Now, time to shop! The majority of the shops are on Aliceanna Street, and since they are all bunched together, the little ones in tow won’t get tired. Those who’ve been to Towson, Rehoboth Beach or Ocean City will recognize South Moon Under with its great casual clothes for men and women and fun accessories. Ladies, for that gotta-have-it fabulous pair of new shoes, head to Sassanova. The gorgeous small boutique has fabulous shoes and handbags for ladies, adorable kids shoes and fun ties and boxer shorts for men. The helpful staff and occasional sale make this a mandatory stop. Another great stop for women is Handbags in the City (for those with a generous budget) or Urban Chic. City Sports has all your athletic and Ravens gear needs, while home furnishings can be found at Arhaus (the upscale store has fantastic sales, so check often).

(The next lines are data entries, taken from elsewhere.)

Relaxed surfaces of MgNiTi3ZrO10 (P2/m)

Miller indices refer to the conventional cell with roughly a = 10.1 Å, b = 3.8 Å, c = 9.8 Å, beta = 89.0°. A slab's termination, or an adsorbate's site, needn't be the most stable one. Unless it was free, the lattice is the bulk crystal's, which may come from another functional.

A (011) slab with OH added as an adsorbate (1 H, 6 Mg, 6 Ni, 61 O, 18 Ti and 6 Zr atoms, net moment 0.7 μB), relaxed in r2SCAN with the first 48 atoms held:
98
Lattice="10.0769 0 0 -0.2107 10.5499 0 0 0 24.4289" pbc="T T F"
O 5.445 3.93 6.262
O 5.566 9.538 6.331
O 2.462 3.003 6.437
O 9.332 9.359 6.446
O 9.56 4.072 6.456
O 2.18 8.587 6.477
Mg 7.659 3.075 6.81
O 6.059 7.061 6.814
Zr 4.163 8.07 6.81
Ni 7.457 8.415 6.833
O 9.014 1.666 6.987
Ti 4.226 2.675 7.035
Ti 0.754 2.691 7.118
O 8.841 6.974 7.09
Ti 0.528 8.02 7.139
O 6.234 1.783 7.207
O 3.96 0.896 7.505
O 3.764 6.24 7.545
O 1.109 0.961 7.728
Zr 5.627 5.326 7.69
O 1.035 6.269 7.676
Ti 9.451 0.102 7.772
Ti 5.768 0.182 7.76
Ti 9.413 5.387 7.767
O 7.58 4.581 8.141
O 7.408 9.871 8.208
Mg 2.307 10.247 8.167
Ni 2.439 5.046 8.275
O 4.143 3.695 8.55
O 4.066 9.075 8.483
O 0.855 3.718 8.623
O 0.581 9.015 8.641
O 9.493 0.348 9.841
O 5.678 0.457 9.794
O 5.592 5.489 9.79
O 9.467 5.583 9.805
Mg 7.573 4.468 10.177
Ni 7.486 9.795 10.199
O 2.504 4.844 10.257
O 2.253 10.182 10.253
Zr 4.186 9.342 10.534
O 8.967 3.117 10.637
Ti 0.664 4.027 10.595
Ti 4.306 4 10.584
O 6.091 8.511 10.642
Ti 0.515 9.321 10.627
O 6.16 3.159 10.712
O 8.83 8.396 10.698
O 3.916 2.368 11.21
O 3.76 7.547 11.248
O 1.06 7.653 11.176
Ti 9.419 1.504 11.344
O 1.111 2.407 11.286
Ti 9.34 6.75 11.308
Ti 5.769 1.531 11.354
Zr 5.7 6.734 11.46
O 7.572 0.657 11.656
O 7.619 5.894 11.682
Ni 2.396 6.303 11.672
Mg 2.504 1.057 11.755
O 4.482 0.041 12.121
O 4.366 5.087 12.101
O 0.611 5.176 12.058
O 0.403 10.476 12.109
O 9.363 7.041 13.236
O 9.207 1.785 13.287
O 5.944 1.819 13.36
O 5.738 6.921 13.486
O 2.426 6.186 13.615
Ni 7.625 0.438 13.651
O 2.483 0.926 13.773
Mg 7.537 5.869 13.837
Ti 0.603 5.379 14.138
Ti 0.681 0.121 14.176
Zr 4.466 0.164 14.217
O 8.959 4.547 14.165
Ti 4.382 5.371 14.152
O 8.838 9.776 14.202
O 6.092 9.825 14.429
O 6.134 4.633 14.532
O 3.883 3.708 14.582
Ti 9.333 8.036 14.75
Ti 9.306 2.806 14.803
Ti 5.814 2.833 14.886
O 1.069 3.826 14.916
O 3.74 8.963 14.937
O 1.029 9.09 14.86
Ni 2.396 7.606 15.003
Mg 2.468 2.448 15.088
O 7.725 7.392 15.298
O 0.567 6.68 15.445
Zr 5.657 8.048 15.364
O 0.492 1.431 15.467
O 7.612 2.495 15.464
O 4.589 1.594 15.644
O 4.126 6.511 15.552
O 5.786 8.453 17.25
H 6.038 8.364 18.165

A (011) slab (6 Mg, 6 Ni, 60 O, 18 Ti and 6 Zr atoms), relaxed in r2SCAN with the first 48 atoms held:
96
Lattice="10.0769 0 0 -0.2107 10.5499 0 0 0 24.4289" pbc="T T F"
O 5.445 3.93 6.262
O 5.566 9.538 6.331
O 2.462 3.003 6.437
O 9.332 9.359 6.446
O 9.56 4.072 6.456
O 2.18 8.587 6.477
Mg 7.659 3.075 6.81
O 6.059 7.061 6.814
Zr 4.163 8.07 6.81
Ni 7.457 8.415 6.833
O 9.014 1.666 6.987
Ti 4.226 2.675 7.035
Ti 0.754 2.691 7.118
O 8.841 6.974 7.09
Ti 0.528 8.02 7.139
O 6.234 1.783 7.207
O 3.96 0.896 7.505
O 3.764 6.24 7.545
O 1.109 0.961 7.728
Zr 5.627 5.326 7.69
O 1.035 6.269 7.676
Ti 9.451 0.102 7.772
Ti 5.768 0.182 7.76
Ti 9.413 5.387 7.767
O 7.58 4.581 8.141
O 7.408 9.871 8.208
Mg 2.307 10.247 8.167
Ni 2.439 5.046 8.275
O 4.143 3.695 8.55
O 4.066 9.075 8.483
O 0.855 3.718 8.623
O 0.581 9.015 8.641
O 9.493 0.348 9.841
O 5.678 0.457 9.794
O 5.592 5.489 9.79
O 9.467 5.583 9.805
Mg 7.573 4.468 10.177
Ni 7.486 9.795 10.199
O 2.504 4.844 10.257
O 2.253 10.182 10.253
Zr 4.186 9.342 10.534
O 8.967 3.117 10.637
Ti 0.664 4.027 10.595
Ti 4.306 4 10.584
O 6.091 8.511 10.642
Ti 0.515 9.321 10.627
O 6.16 3.159 10.712
O 8.83 8.396 10.698
O 3.918 2.369 11.218
O 1.036 7.682 11.232
Ti 5.772 1.528 11.345
Ti 9.414 1.502 11.334
O 1.11 2.409 11.293
Ti 9.352 6.757 11.302
O 3.776 7.567 11.287
Zr 5.681 6.736 11.395
O 7.572 0.684 11.672
O 7.614 5.895 11.676
Ni 2.381 6.283 11.731
Mg 2.505 1.059 11.752
O 4.485 0.039 12.14
O 4.398 5.072 12.135
O 0.587 5.18 12.088
O 0.4 10.494 12.124
O 9.221 1.807 13.305
O 9.286 7.06 13.288
O 5.934 1.832 13.381
O 5.8 7.002 13.445
Ni 7.638 0.48 13.654
O 2.457 6.207 13.722
O 2.498 0.945 13.789
Mg 7.56 5.828 13.76
Ti 0.665 0.14 14.162
Zr 4.451 0.2 14.239
O 8.968 4.563 14.199
Ti 4.31 5.345 14.17
Ti 0.627 5.425 14.158
O 8.832 9.806 14.252
O 6.118 4.631 14.421
O 6.102 9.837 14.384
O 3.847 3.742 14.723
Ti 9.322 2.835 14.811
Ti 9.338 8.058 14.789
O 1.024 9.103 14.842
Ti 5.85 2.852 14.894
O 1.063 3.862 14.945
Mg 2.418 2.451 15.12
Ni 2.409 7.664 15.097
Zr 5.705 8.007 15.119
O 3.808 9.015 15.117
O 0.517 1.453 15.472
O 7.615 2.524 15.492
O 0.533 6.717 15.485
O 7.686 7.491 15.453
O 4.303 6.539 15.599
O 4.633 1.595 15.667

A (011) slab (6 Mg, 6 Ni, 60 O, 18 Ti and 6 Zr atoms), relaxed in HSE06+D4 with the first 48 atoms held:
96
Lattice="10.0769 0 0 -0.2107 10.5499 0 0 0 24.4289" pbc="T T F"
O 5.445 3.93 6.262
O 5.566 9.538 6.331
O 2.462 3.003 6.437
O 9.332 9.359 6.446
O 9.56 4.072 6.456
O 2.18 8.587 6.477
Mg 7.659 3.075 6.81
O 6.059 7.061 6.814
Zr 4.163 8.07 6.81
Ni 7.457 8.415 6.833
O 9.014 1.666 6.987
Ti 4.226 2.675 7.035
Ti 0.754 2.691 7.118
O 8.841 6.974 7.09
Ti 0.528 8.02 7.139
O 6.234 1.783 7.207
O 3.96 0.896 7.505
O 3.764 6.24 7.545
O 1.109 0.961 7.728
Zr 5.627 5.326 7.69
O 1.035 6.269 7.676
Ti 9.451 0.102 7.772
Ti 5.768 0.182 7.76
Ti 9.413 5.387 7.767
O 7.58 4.581 8.141
O 7.408 9.871 8.208
Mg 2.307 10.247 8.167
Ni 2.439 5.046 8.275
O 4.143 3.695 8.55
O 4.066 9.075 8.483
O 0.855 3.718 8.623
O 0.581 9.015 8.641
O 9.493 0.348 9.841
O 5.678 0.457 9.794
O 5.592 5.489 9.79
O 9.467 5.583 9.805
Mg 7.573 4.468 10.177
Ni 7.486 9.795 10.199
O 2.504 4.844 10.257
O 2.253 10.182 10.253
Zr 4.186 9.342 10.534
O 8.967 3.117 10.637
Ti 0.664 4.027 10.595
Ti 4.306 4 10.584
O 6.091 8.511 10.642
Ti 0.515 9.321 10.627
O 6.16 3.159 10.712
O 8.83 8.396 10.698
O 3.922 2.379 11.197
O 1.021 7.697 11.219
Ti 5.772 1.536 11.321
Ti 9.407 1.512 11.309
O 1.104 2.42 11.272
Ti 9.343 6.767 11.28
O 3.791 7.577 11.282
Zr 5.682 6.741 11.371
O 7.576 0.723 11.64
O 7.614 5.908 11.635
Mg 2.506 1.076 11.718
Ni 2.383 6.296 11.709
O 4.489 0.046 12.11
O 4.416 5.07 12.114
O 0.576 5.186 12.064
O 0.402 10.498 12.099
O 9.27 7.059 13.245
O 5.914 1.829 13.332
O 9.239 1.812 13.258
O 5.827 6.988 13.403
Ni 7.642 0.469 13.61
Mg 7.555 5.798 13.7
O 2.458 6.172 13.705
O 2.505 0.935 13.751
Ti 0.667 0.133 14.114
O 8.97 4.558 14.149
Ti 4.318 5.324 14.134
Ti 0.618 5.42 14.106
Zr 4.458 0.199 14.196
O 8.848 9.805 14.202
O 6.093 9.829 14.32
O 6.115 4.607 14.363
Ti 9.326 2.836 14.747
O 3.853 3.733 14.686
Ti 9.332 8.057 14.733
Ti 5.86 2.84 14.836
O 1.015 9.101 14.778
O 1.048 3.86 14.876
Mg 2.4 2.466 15.034
Ni 2.406 7.666 15.03
O 3.823 9.001 15.038
Zr 5.712 8.005 15.052
O 0.516 1.456 15.4
O 7.626 2.516 15.408
O 0.511 6.717 15.412
O 7.694 7.526 15.406
O 4.346 6.526 15.536
O 4.68 1.583 15.612

A (011) slab with OH added as an adsorbate (1 H, 6 Mg, 6 Ni, 61 O, 18 Ti and 6 Zr atoms, net moment 1 μB), relaxed in HSE06+D4 with the first 48 atoms held:
98
Lattice="10.0769 0 0 -0.2107 10.5499 0 0 0 24.4289" pbc="T T F"
O 5.445 3.93 6.262
O 5.566 9.538 6.331
O 2.462 3.003 6.437
O 9.332 9.359 6.446
O 9.56 4.072 6.456
O 2.18 8.587 6.477
Mg 7.659 3.075 6.81
O 6.059 7.061 6.814
Zr 4.163 8.07 6.81
Ni 7.457 8.415 6.833
O 9.014 1.666 6.987
Ti 4.226 2.675 7.035
Ti 0.754 2.691 7.118
O 8.841 6.974 7.09
Ti 0.528 8.02 7.139
O 6.234 1.783 7.207
O 3.96 0.896 7.505
O 3.764 6.24 7.545
O 1.109 0.961 7.728
Zr 5.627 5.326 7.69
O 1.035 6.269 7.676
Ti 9.451 0.102 7.772
Ti 5.768 0.182 7.76
Ti 9.413 5.387 7.767
O 7.58 4.581 8.141
O 7.408 9.871 8.208
Mg 2.307 10.247 8.167
Ni 2.439 5.046 8.275
O 4.143 3.695 8.55
O 4.066 9.075 8.483
O 0.855 3.718 8.623
O 0.581 9.015 8.641
O 9.493 0.348 9.841
O 5.678 0.457 9.794
O 5.592 5.489 9.79
O 9.467 5.583 9.805
Mg 7.573 4.468 10.177
Ni 7.486 9.795 10.199
O 2.504 4.844 10.257
O 2.253 10.182 10.253
Zr 4.186 9.342 10.534
O 8.967 3.117 10.637
Ti 0.664 4.027 10.595
Ti 4.306 4 10.584
O 6.091 8.511 10.642
Ti 0.515 9.321 10.627
O 6.16 3.159 10.712
O 8.83 8.396 10.698
O 1.066 7.645 11.15
O 3.916 2.385 11.194
O 3.751 7.534 11.215
Ti 5.777 1.537 11.33
Ti 9.403 1.511 11.318
O 1.105 2.421 11.265
Ti 9.331 6.763 11.281
Zr 5.717 6.738 11.427
O 7.572 0.719 11.635
O 7.62 5.914 11.648
Ni 2.407 6.311 11.633
Mg 2.503 1.075 11.723
O 0.62 5.197 12.019
O 4.483 0.044 12.092
O 4.367 5.106 12.065
O 0.406 10.47 12.08
O 9.245 1.79 13.245
O 9.372 7.051 13.18
O 5.91 1.831 13.317
O 5.735 6.918 13.435
O 2.425 6.153 13.511
Ni 7.627 0.442 13.62
O 2.482 0.929 13.737
Mg 7.536 5.865 13.8
Ti 0.672 0.136 14.14
O 8.966 4.554 14.093
Ti 0.591 5.386 14.079
Ti 4.394 5.368 14.105
O 8.847 9.779 14.146
Zr 4.468 0.179 14.183
O 6.079 9.829 14.363
O 3.896 3.71 14.535
O 6.13 4.633 14.467
Ti 9.309 2.82 14.739
Ti 9.33 8.048 14.685
Ti 5.811 2.841 14.826
O 1.057 3.838 14.845
O 1 9.118 14.828
O 3.76 8.984 14.891
Mg 2.455 2.479 15.003
Ni 2.383 7.647 14.976
O 7.731 7.411 15.21
Zr 5.648 8.059 15.283
O 0.482 1.448 15.408
O 7.622 2.514 15.375
O 0.551 6.681 15.363
O 4.137 6.509 15.468
O 4.628 1.604 15.595
O 5.794 8.428 17.164
H 6.04 8.313 18.076

Relaxed crystal structures

AgCuAl2Te4 (I-4), relaxed in r2SCANh:
{"group": "I-4", "cell": {"a": 6.199, "c": 12.05}, "sites": [["Ag", "2a", 0, 0, 0], ["Cu", "2c", 0, 0.5, 0.25], ["Al", "2b", 0, 0, 0.5], ["Al", "2d", 0, 0.5, 0.75], ["Te", "8g", 0.2378, 0.2416, 0.3694]]}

If you’re not in the shopping mood, or your budget does not allow, a fantastic and free experience can be had by simply strolling the public promenade along the water and admiring the sailboats. I admit that I tend to take for granted the fact that Baltimore is one of the few cities that allows you to stroll around the water, as evidence by the fact that the Inner Harbor has become the model for other cities around the world, including Sydney, Australia, which visited here and consulted with Baltimore officials and developers when it redeveloped its harbor.

You might also want to see a movie at the new Landmark Theatres, which has great screens and even a bar that allows you to take cocktails into the movie, or pamper yourself with a spa treatment at Spa Sante.

No matter what your interests are, there’s something for everyone downtown, so this month, stay close to home and fall in love with Baltimore all over again.